On February 14, 2024, a scheduled monthly Kubernetes maintenance activity unintentionally caused a 30-minute outage for the FreeIPA service within the Control Plane. While the service itself remained functional on workloads, the issue stemmed from a bug introduced during the maintenance. This bug impacted the Inverting Proxy component, responsible for facilitating communication between the Control Plane and workloads, leading to the temporary disruption.

The team promptly identified and rectified the bug, restoring full service approximately within 30 minutes. Additionally, we have implemented corrective measures within the maintenance automation to prevent similar occurrences in the future.

We sincerely apologize for the inconvenience this incident may have caused.

Posted Feb 24, 2024 - 02:07 UTC

Resolved
Current Status: Our teams have confirmation that the solution implemented has addressed the issue. If you continue to experience issues please raise a support case with us.

A root cause analysis (RCA) will be published within seven business days.

Customer Experience: Customers may observe FreeIPA service in an unreachable status.

Incident Start time: ~10:53 UTC Feburary 14th, 2024
Posted Feb 14, 2024 - 17:50 UTC
Monitoring
Current Status: Our teams have identified the source of the issue and have implemented a solution which is under monitoring.
We will have another update within 60 mins.
Customer Experience: Customer may observe FreeIPA service in an unreachable status.
Incident Start time: ~10:53 UTC Feburary 14th, 2024
Posted Feb 14, 2024 - 16:54 UTC
Identified
Current Status: Our teams have identified the source of the issue.
We are working on developing and implementing a solution to restore the service(s).
We will have another update within 60 mins.

Customer Experience: Customer may observe FreeIPA service in an unreachable status.
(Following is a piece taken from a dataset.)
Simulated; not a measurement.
{"series": "Cl atoms in place of O in amorphous In–Ga–Zn oxide (In:Ga:Zn = 2:1:2)", "what_changes": "the site, named by the metals about the O that was taken out", "about": "These values are gathered from the members' own records, and the series may have further members that aren't given here. A pair of members is compared in the methods that have both. The methods disagree on it if two put it in opposite orders, each by more than any stated margin, and it's otherwise too close to tell if one is within that margin. Signs are counted likewise. A percentage is null where the mean size is within the margin. Agreement between methods doesn't show that they're right.", "quantities": [{"quantity": "the level (+1/−1) from the conduction edge, in eV", "methods_and_checks": ["Plane-wave PAW DFT in our DFT code, in periodic amorphous cells of about 72 metal atoms that a learned potential quenched and r²SCAN relaxed. r²SCAN found the structures, and the hybrids are single points there. DD-PBE0 has 1/ε∞ of exact exchange, and HISS is a double range-separated hybrid. Each site is an O that was chosen at random, apart from its cell's others. \"HSE06, relaxed\" is no single point, but has each structure converged again in HSE06. At each charge DFT relaxed starting structures about the site. Where a first round of those gave a form of the wanted sort, with an even number of electrons, a learned potential proposed more. The lowest form of that sort was taken, which needn't be the lowest in the cell. Where hops were searched, it then settled, step by step, into any lower minimum that it reaches, with its charge kept, over less than 0.2 eV or before any hop. The film wasn't annealed about it. At +1 it's the ion Cl⁻ at the chosen O's site, or within 2.5 Å of it. At −1, r²SCAN searched for a form that traps two further electrons on metals, of which one lies within 4.2 Å of that site or of the ion. Its starts had the ion at or beside its site, so its parting into a neutral vacancy and a distant ion wasn't searched. Where there is none, or the level (+1/−1) lies over the conduction edge, it's a shallow donor as far as this search shows, and any such trap is at most metastable. Charge 0 wasn't searched, since all three traps of one electron that we tested gave it to the band in a larger cell. A formation energy has the Fermi level at the same method's conduction edge, counts Cl from ½Cl₂ and O from ½O₂ at rest, and has Kumagai and Oba's correction for a charge's images. A level (q/q′) is the Fermi level at which those charges' lowest forms tie. Unless they say otherwise, levels are counted from the same method's conduction edge in the perfect cell, with its atoms at rest, so a positive one is in the band. The valence edge is that cell's highest filled level, and a level under it means that the holes would rather be in the band. Two charges' forms may lie at different places, and what is calculated from both then includes the energy of that move. A site that has no such form, as one that traps nothing, has no value. At 30 sites of ten such defects in three compositions, r²SCAN's search was repeated with up to twice the starts and other random shakes. Of their 55 forms, 51 kept their energy within 0.05 eV. The other four differed by 0.3 to 0.5 eV (20 to 35% of r²SCAN's mean gap), two each way, so a search can miss a lower form. The two that fell were among the five traps beside F or Cl, so the level (+1/−1) may well be too high, there by 0.15 eV. A neutral vacancy at the site, with the ion at the best place that was found for an added one, is often lower than the form at −1. Built and relaxed at ten sites each, and where it kept its electrons, it was up to 0.15 eV lower for F, but 1.0 to 1.7 at five of Cl's, which would lower the level by 35 to 60% of that gap. In cells four times as large, relaxed again in r²SCAN at the lower cutoff and with no new search, 55 formation energies moved by 0.13 eV, and 39 levels by 0.12 (root mean squares; both about 9% of that gap). Those of charged added O, of two holes and of two trapped electrons moved by up to 0.5. Those figures leave out five more traps of two electrons, which were tried later as they seemed frail. Of all ten, two of the four whose filled level lay within 0.55 eV of r²SCAN's conduction edge gave their electrons to the band there, and none of the six deeper ones did. At the same structures, 16 r²SCAN levels differed in VASP by 0.04 eV, and 47 formation energies by 0.08 (root mean squares; 3 and 6% of that gap). In three compositions this defect's formation energy at +1 was higher there, by 0.17 eV (11%) on average, for a reason that we haven't traced. From each method's conduction edge, 27 two-electron levels of added O, and of N, F or Cl in an O's place, lay on average 0.60 eV higher in r²SCAN than in the RPA with G₀W₀'s edge, and 0.42 higher in HSE06 (20 and 14% of G₀W₀'s gap). DD-PBE0's and HISS's differed from the RPA's by 2 and 4% of it (root mean squares). No energy or level of this defect in an amorphous film was compared with a measurement, so those and their trends with composition are unchecked. In crystals, the enthalpies of making ZnCl₂, GaCl₃ and InCl₃ from their metals' oxides and Cl₂, with O₂ given off, were compared with measured ones, at 298 K and with r²SCAN's harmonic modes. HSE06's were 0.06 eV off for each Cl (a root mean square; 25% of these small enthalpies), within our bar of 0.2 eV, r²SCAN's 28%, DD-PBE0's 24% and HISS's 9%. HSE06's changes between metals were off by 12% of the measured changes, within our bar of 50%. None has dispersion, which would lower these open crystals, so errors may cancel there. HSE06's gap of amorphous InGaZnO₄ is 21% under measured ones, and DD-PBE0's and HISS's are 8 to 9% over."], "members": [{"member": "cell 1, site 81 (InGaZn2)", "note": "One of its forms is shallow in r²SCAN.", "r²SCAN": 1.0, "HSE06": 0.85, "DD-PBE0": 0.52, "HISS": 0.64, "HSE06, relaxed": 0.8}, {"member": "cell 2, site 93 (In2GaZn)", "note": "One of its forms is shallow in r²SCAN.", "r²SCAN": 0.85, "HSE06": 0.58, "DD-PBE0": 0.22, "HISS": 0.25}, {"member": "cell 3, site 116 (In3Ga)", "note": "One of its forms is shallow in r²SCAN.", "r²SCAN": 1.21, "HSE06": 1.05, "DD-PBE0": 0.7, "HISS": 0.8, "HSE06, relaxed": 1.01}, {"member": "cell 4, site 117 (In2Zn2)", "note": "One of its forms is shallow in r²SCAN.", "r²SCAN": 0.99, "HSE06": 0.85, "DD-PBE0": 0.52, "HISS": 0.71}, {"member": "cell 5, site 157 (InGaZn)", "note": "One of its forms is shallow in r²SCAN.", "r²SCAN": 2.13, "HSE06": 1.95, "DD-PBE0": 1.59, "HISS": 1.66, "HSE06, relaxed": 1.91}, {"member": "cell 6, site 87 (In3Zn)", "note": "Its charges' forms lie 3.0 Å apart.", "r²SCAN": 0.7, "HSE06": 0.48, "DD-PBE0": 0.12, "HISS": 0.16, "HSE06, relaxed": 0.44}, {"member": "cell 7, site 105 (In2Zn)", "note": "Its charges' forms lie 3.3 Å apart. One of its forms is shallow in r²SCAN.", "r²SCAN": 0.63, "HSE06": 0.46, "DD-PBE0": 0.11, "HISS": 0.2, "HSE06, relaxed": 0.42}], "agreement": {"margin": 0.05, "all methods": {"on_each_member's_sign": {"agree": 7, "disagree": 0}, "on_each_pair's_order": {"agree": 18, "disagree": 0, "too_close_to_tell": 3}}, "HSE06 against r²SCAN": {"on_each_member's_sign": {"agree": 7, "disagree": 0}, "on_each_pair's_order": {"agree": 19, "disagree": 0, "too_close_to_tell": 2}, "mean_difference": -0.184, "mean_absolute_difference_as_percent_of_the_mean_size": 17.2, "mean_absolute_difference_in_changes_between_members_as_percent_of_their_mean_size": 9.7}, "DD-PBE0 against r²SCAN": {"on_each_member's_sign": {"agree": 7, "disagree": 0}, "on_each_pair's_order": {"agree": 19, "disagree": 0, "too_close_to_tell": 2}, "mean_difference": -0.533, "mean_absolute_difference_as_percent_of_the_mean_size": 49.7, "mean_absolute_difference_in_changes_between_members_as_percent_of_their_mean_size": 12.5}, "HISS against r²SCAN": {"on_each_member's_sign": {"agree": 7, "disagree": 0}, "on_each_pair's_order": 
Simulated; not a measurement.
{"molecule": "MeNH2", "what": "How methylamine ionises, takes up an electron and breaks into ions, in the gas", "formula": "CH5N", "smiles": "CN", "about": "Each species is calculated as one molecule in vacuum, in its lowest form found. Molecules are chosen to fill series, and some have never been made.", "series": ["The ions of the primary amines RNH2, in the gas", "The ions of alkylamines, in the gas", "The ions of CNHₙ, in the gas", "Ions by the loss of H from the primary amines RNH2, in the gas", "Ions by the loss of H from alkylamines, in the gas", "Ions by the loss of H from CNHₙ, in the gas", "Ions by the loss of NH2 from the primary amines RNH2, in the gas"], "method": {"program": "PySCF 2.15.1, with density fitting. Our own code converges most of its orbitals, by direct minimisation, moves the atoms, and does some of its sums in a faster order.", "structures": "Relaxed in ωB97X-D3(BJ) and def2-TZVP (def2-SVP on C and H past 12 atoms), with core potentials beyond Kr, and with diffuse s and p functions for an anion. Differences of its forces gave the harmonic vibrations.", "search": "A neutral's shapes, conformers and spins were searched with the learned potential OrbMol-v2, and then with DFT. Each ion was relaxed in its likely spins, first in def2-SVP, from the neutral's structure, from forms that the potential proposed and, with up to 8 atoms, from stretched and bent ones. It's the lowest form that any start reached, even if its bonds changed. Other isomers weren't searched for, and may lie lower.", "energies": "Differences of single points on those structures, with all electrons and scalar relativity (X2C), in x2c-TZVPPall with diffuse s, p and d functions (on H, x2c-TZVPall with a diffuse s). Each electronic state is the lowest found in ωB97X-D3(BJ), and the other methods start from it. Open shells are unrestricted, and so is a singlet where that was found to lower it. The main method is ωB97M-V, whose VV10 term is added after convergence, and B2GP-PLYP is a double hybrid. Each species has the spin that is lowest in ωB97M-V, unless all three other functionals put another lower. PBE0, and r²SCAN more so, tend to spread a hole or an extra electron too widely, which makes such ions too stable. An anion counts only if it holds its electron, in ωB97M-V and at its own structure, since the energy of one that doesn't depends on the basis.", "CCSD(T)": "On BHandHLYP's determinant of the same state, in x2c-QZVPPall with diffuse s to f functions (on H, x2c-TZVPPall with diffuse s and p). The empty orbitals are cut to the natural ones with fillings over about 10⁻⁴, and MP2 adds the rest. The valence is correlated, with the outer core of groups 1 to 12 and the filled d shell of groups 13 and 14. It isn't extrapolated to a complete basis.", "shared_terms": "Every method's value includes the same spin–orbit shift, from two-component X2C with Boettger's screening, in a split-valence basis, with 30% exact and 70%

Incident Start time: ~10:53 UTC Feburary 14th, 2024
Posted Feb 14, 2024 - 16:26 UTC
Update
We are continuing to investigate this issue.
Posted Feb 14, 2024 - 16:19 UTC
Investigating
Current Status: We are currently investigating a potential issue with the FreeIPA service.
Customer Experience: Customer may observe FreeIPA service in an unreachable status.
Posted Feb 14, 2024 - 16:05 UTC
This incident affected: Cloudera Data Platform (US) (DataFlow, Data Engineering, Data Warehouse, Operational Database, Machine Learning, Data Hub, Data Catalog).